--- Document segment Enclosed Below ---

What is a think tank? asks Julia Slay, formerly at the New Economics Foundation and now a Clore Social Fellow. It’s probably uncontroversial that they are perceived to be organisations that do “research, policy analysis and policy development”. But think tanks are also seen to focus on government or political parties, to be generally forward-looking, and for profit. In her view, think tank practice is shifting “towards a combination of policy, practice and campaigning or activism. They are undertaking activities that a more traditional think tank might do, but combining them with campaigning techniques, or political organising, to mobilise the public behind their work.”

So how do they have an impact today?

  1. The ideas game. Besides promoting politically-relevant policy concepts, more think tanks are now creating a safe space for leaders to engage with new ones, and they are increasingly advocating new methodologies, like design thinking.
  2. Framing. Consider the Centre for Social Justice’s reinterpretation of human trafficking as modern slavery. The focus shifts from immigration - the victims - to criminality, and the perpetrators.
  3. Capitalising on policy opportunities. A civil servant “described waiting for a policy ‘window’ by having a list of ideas that were ready to be presented at the right time”. Don’t say: ‘Big Society’.
  4. Accessing political power. This comes with risks if the political party you’re aligned with is in opposition - or you pick the wrong candidate. However, Slay argues that “the shifting boundaries of control and decision making created by devolution, and latterly Brexit, will bring new opportunities for think tanks” in this area.
  5. “Key people, key networks”. People cycling in, out of and around the machinery of government create the “proximity and trust” that get ideas into policy.
  6. Holding government to account. You might think of the Institute for Fiscal Studies’ renowned Budget commentary. But you could also refer to the effect of the Joseph Rowntree Foundation’s annual calculation of a minimum income standard on the formulation of minimum wages.
  7. Giving a voice to a coalition.
This typology suggests that the impact of think tank research is often indirect, dependent on the winds of political change, and more long term than is amenable to most available funding. So what could think tanks do? Slay has two suggestions:
  1. “Develop stronger relationships with civil society, activists and campaigners, so that policy work can better reflect the everyday experiences and challenges of citizens. This might mean more participatory research, engaging the groups that many describe as ‘hard to reach’ in policy research; it might involve civil society having a stronger voice in shaping the work that think tanks pick up and promote to government; and it could enable think tanks to complement their policy work with campaigns that speak to the public and engage them in the big issues of the day.”

--- End of Enclosed Document segment ---

◆ **Task description**
List the seven numbered ways in which think tanks have an impact today, according to the text on think tanks. Give only the opening phrase of each numbered point, in order.

--- Exercise data Enclosed Below ---

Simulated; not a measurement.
{"formula": "Sr3SiO5", "space_group": "P4/ncc", "property": "core-level shift in X-ray photoemission", "of": {"line": "Sr 3d", "reference": "strontium, in space group 225"}, "method": {"name": "r²SCAN without spin–orbit coupling, with a core electron taken out of one atom in a supercell of 72 atoms, and the valence electrons relaxed (ΔSCF). Our own script subtracts the reference crystal's result", "program": "VASP 6.6.1, with our DFT code and pydefect 0.10.1 for a charged supercell's images", "known_error": "In our tests on 16 lines of oxides with a gap, 11 shifts were 0.4 to 1.5 eV above the measured ones, by 1.1 on average, and the others, which were Ti's and those of the narrow-gap Bi₂O₂Se, were up to 0.8 below them."}, "notes": ["The hole leaves the supercell charged. The screening part includes a correction of +0.63 eV for its periodic images, with the electrons' permittivity of 3.2 that our DFT code gives in r²SCAN.", "Counted from the valence band's top, as the known error's measurements of such crystals are too, a shift tells as much of that top as of the atom's charge. Counted from the Fermi level, as most spectra are, the line would lie higher by up to that top's real distance from the conduction band. The top is r²SCAN's, whose error differs between kinds of state, so a small shift between two crystals with unlike tops may be the functional's.", "The sites of Sr are numbered as the structure lists them, and a value without a site is the mean over its atoms.", "A positive shift is a higher binding energy than the reference's. The initial-state part is from the level's depth in the ground state, and the screening part is positive where the hole is screened less well than in the reference. Satellites, vibrations and surfaces are left out.", "The level's depth is from the crystal's own cell, and the screening part from two runs of the supercell with the same settings, with the hole and without. There the hole's atom is a species of its own, and the others may have softer PAW files.", "The reference was calculated at its measured structure.", "The remaining notes are on the crystal's structure and ground state.", "The gap in r²SCAN is typically 20 to 30% too narrow, by our tests."], "caution": "The crystal's structure or ground state is in some doubt; see the notes after the results.", "values": {"binding_energy_from_the_valence_band_top_eV": 131.81, "binding_energy_shift_eV": -2.39, "initial_state_part_eV": -4.24, "screening_part_eV": 1.85, "binding_energy_from_the_valence_band_top_by_site_eV": {"Sr1": 132.09, "Sr2": 131.67}, "binding_energy_shift_by_site_eV": {"Sr1": -2.11, "Sr2": -2.53}, "initial_state_part_by_site_eV": {"Sr1": -3.99, "Sr2": -4.36}, "screening_part_by_site_eV": {"Sr1": 1.87, "Sr2": 1.84}, "counted_from": "the valence band's top", "reference_counted_from": "the Fermi level"}, "structure": {"origin_choice": 2, "cell": {"a": 6.956, "c": 10.788}, "sites": [["Sr", "4c", 0.25, 0.25, 0.0088], ["Sr", "8f", 0.0614, 0.9386, 0.25], ["Si", "4b", 0.75, 0.25, 0], ["O", "4c", 0.25, 0.25, 0.2798], ["O", "16g", 0.0911, 0.6521, 0.4079]], "relaxed_in": "r²SCAN", "starting_structure": "a measured one from the Crystallography Open Database"}, "ground_state": {"method": "r²SCAN", "program": "our DFT code", "energy_above_hull_meV_per_atom": 6, "magnetic_order": "none"}, "notes_on_the_results": {"notes": ["The remaining notes are on the crystal's structure and ground state.", "Learned potentials relaxed some other structures of this formula and put them higher, and DFT didn't calculate them, so one may still be lower."]}, "run_times": {"this_property": ["Our DFT code, r²SCAN DFPT permittivity and Born charges with their ground state (36 atoms, 36 k-points): 4.0 min on 16 vCPUs (Intel Xeon).", "pydefect, image-charge correction: 2 s on 4 vCPUs (Intel Xeon).", "Its runs, timed or not, include those on its reference."]}}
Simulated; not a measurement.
{"formula": "Ba2CuN2", "space_group": "I4/mmm", "property": "magnetocrystalline anisotropy and orbital moments", "method": {"name": "r²SCAN with spin–orbit coupling, by second variation with a local stand-in for r²SCAN's exchange–correlation kernel in the spins' response", "program": "dft", "known_error": "On 20 ferromagnetic metals in our tests, given their measured structures and orders, it had the measured easy direction for 15 and the anisotropy constant within a factor of two for 10, but another order can reverse its sign."}, "notes": ["Orbital moments are means over a site's atoms, within atomic spheres, in second variation, and positive where parallel to the atom's spin.", "The finest k-mesh has 3,888 points, with 70 empty bands and a smearing of 0.1 eV.", "The anisotropy is for 0 K, and includes the dipolar energy. We haven't tested the orbital moments against measurements.", "The remaining notes are on the crystal's structure and ground state.", "r²SCAN can give a metal moments that are too large, or that the real one lacks, and can choose the wrong order."], "caution": "The crystal's structure or ground state is in some doubt; see the notes after the results.", "values": {"anisotropy_constant_MJ_per_m3": -1.09, "anisotropy_energy_meV_per_magnetic_atom": -0.73, "easy_plane_at_right_angles_to": "c", "direction_is_clear_of_the_k_point_error": true, "spin_magnetisation_T": 0.11, "orbital_moments_μB": {"spins along c": {"Cu": 0.012}, "spins along a": {"Cu": 0.021}}}, "structure": {"cell": {"a": 4.075, "c": 12.948}, "sites": [["Ba", "4e", 0, 0, 0.3501], ["Cu", "2a", 0, 0, 0], ["N", "4e", 0, 0, 0.1381]], "relaxed_in": "r²SCAN", "starting_structure": "a calculated one from the Alexandria database"}, "ground_state": {"method": "r²SCAN", "program": "dft", "energy_above_hull_meV_per_atom": 80, "magnetic_order": "ferromagnetic", "kind_of_order_is_decided_in_this_method": false}, "notes_on_the_results": {"notes": ["Spin–orbit coupling is added to the collinear state by second variation. In r²SCAN the spin moments within atomic spheres are Cu 0.24, N 0.29 μB.", "The spins lie in the plane at right angles to c. Along c they cost 0.73 meV per magnetic atom more, so K = −1.09 MJ/m³, to within about 0.02 from the k-points and their smearing.", "In meV per magnetic atom, the energy along a less that along c is made of −0.73 from spin–orbit coupling in second variation and +0.00 from the dipolar fields of every atom's moment (without a sample's shape). Half the change in each element's spin–orbit energy is Ba −0.83, Cu +0.12, N +0.01. That splits what two elements cause together equally between them, and would add up to the first part if second order were exact.", "The anisotropy field 2|K|/M would be 25.2 T, but no field, magnetic hardness or energy product is given as a value where μ₀M is under 0.2 T.", "The remaining notes are on the crystal's structure and ground state.", "The magnetic order is undecided, since the lowest states are too close to rank with confidence."]}, "run_times": {"this_property": ["r²SCAN single point with force-theorem magnetic anisotropy (5 atoms, 486 k-points, spin-polarised): 47 s on 4 vCPUs (Intel Xeon).", "r²SCAN single point with force-theorem magnetic anisotropy (5 atoms, 486 k-points, 3,888-point k-mesh for the non-self-consistent bands, spin-polarised): 42 s on 16 vCPUs (Intel Xeon).", "pymatgen, Ewald sums of magnetic dipoles: 1 s on 4 vCPUs (AMD EPYC).", "Together these used 14 vCPU-minutes."]}}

--- End of Enclosed Exercise data ---

◆ **Task solution**
- The ideas game
- Framing
- Capitalising on policy opportunities
- Accessing political power
- "Key people, key networks"
- Holding government to account
- Giving a voice to a coalition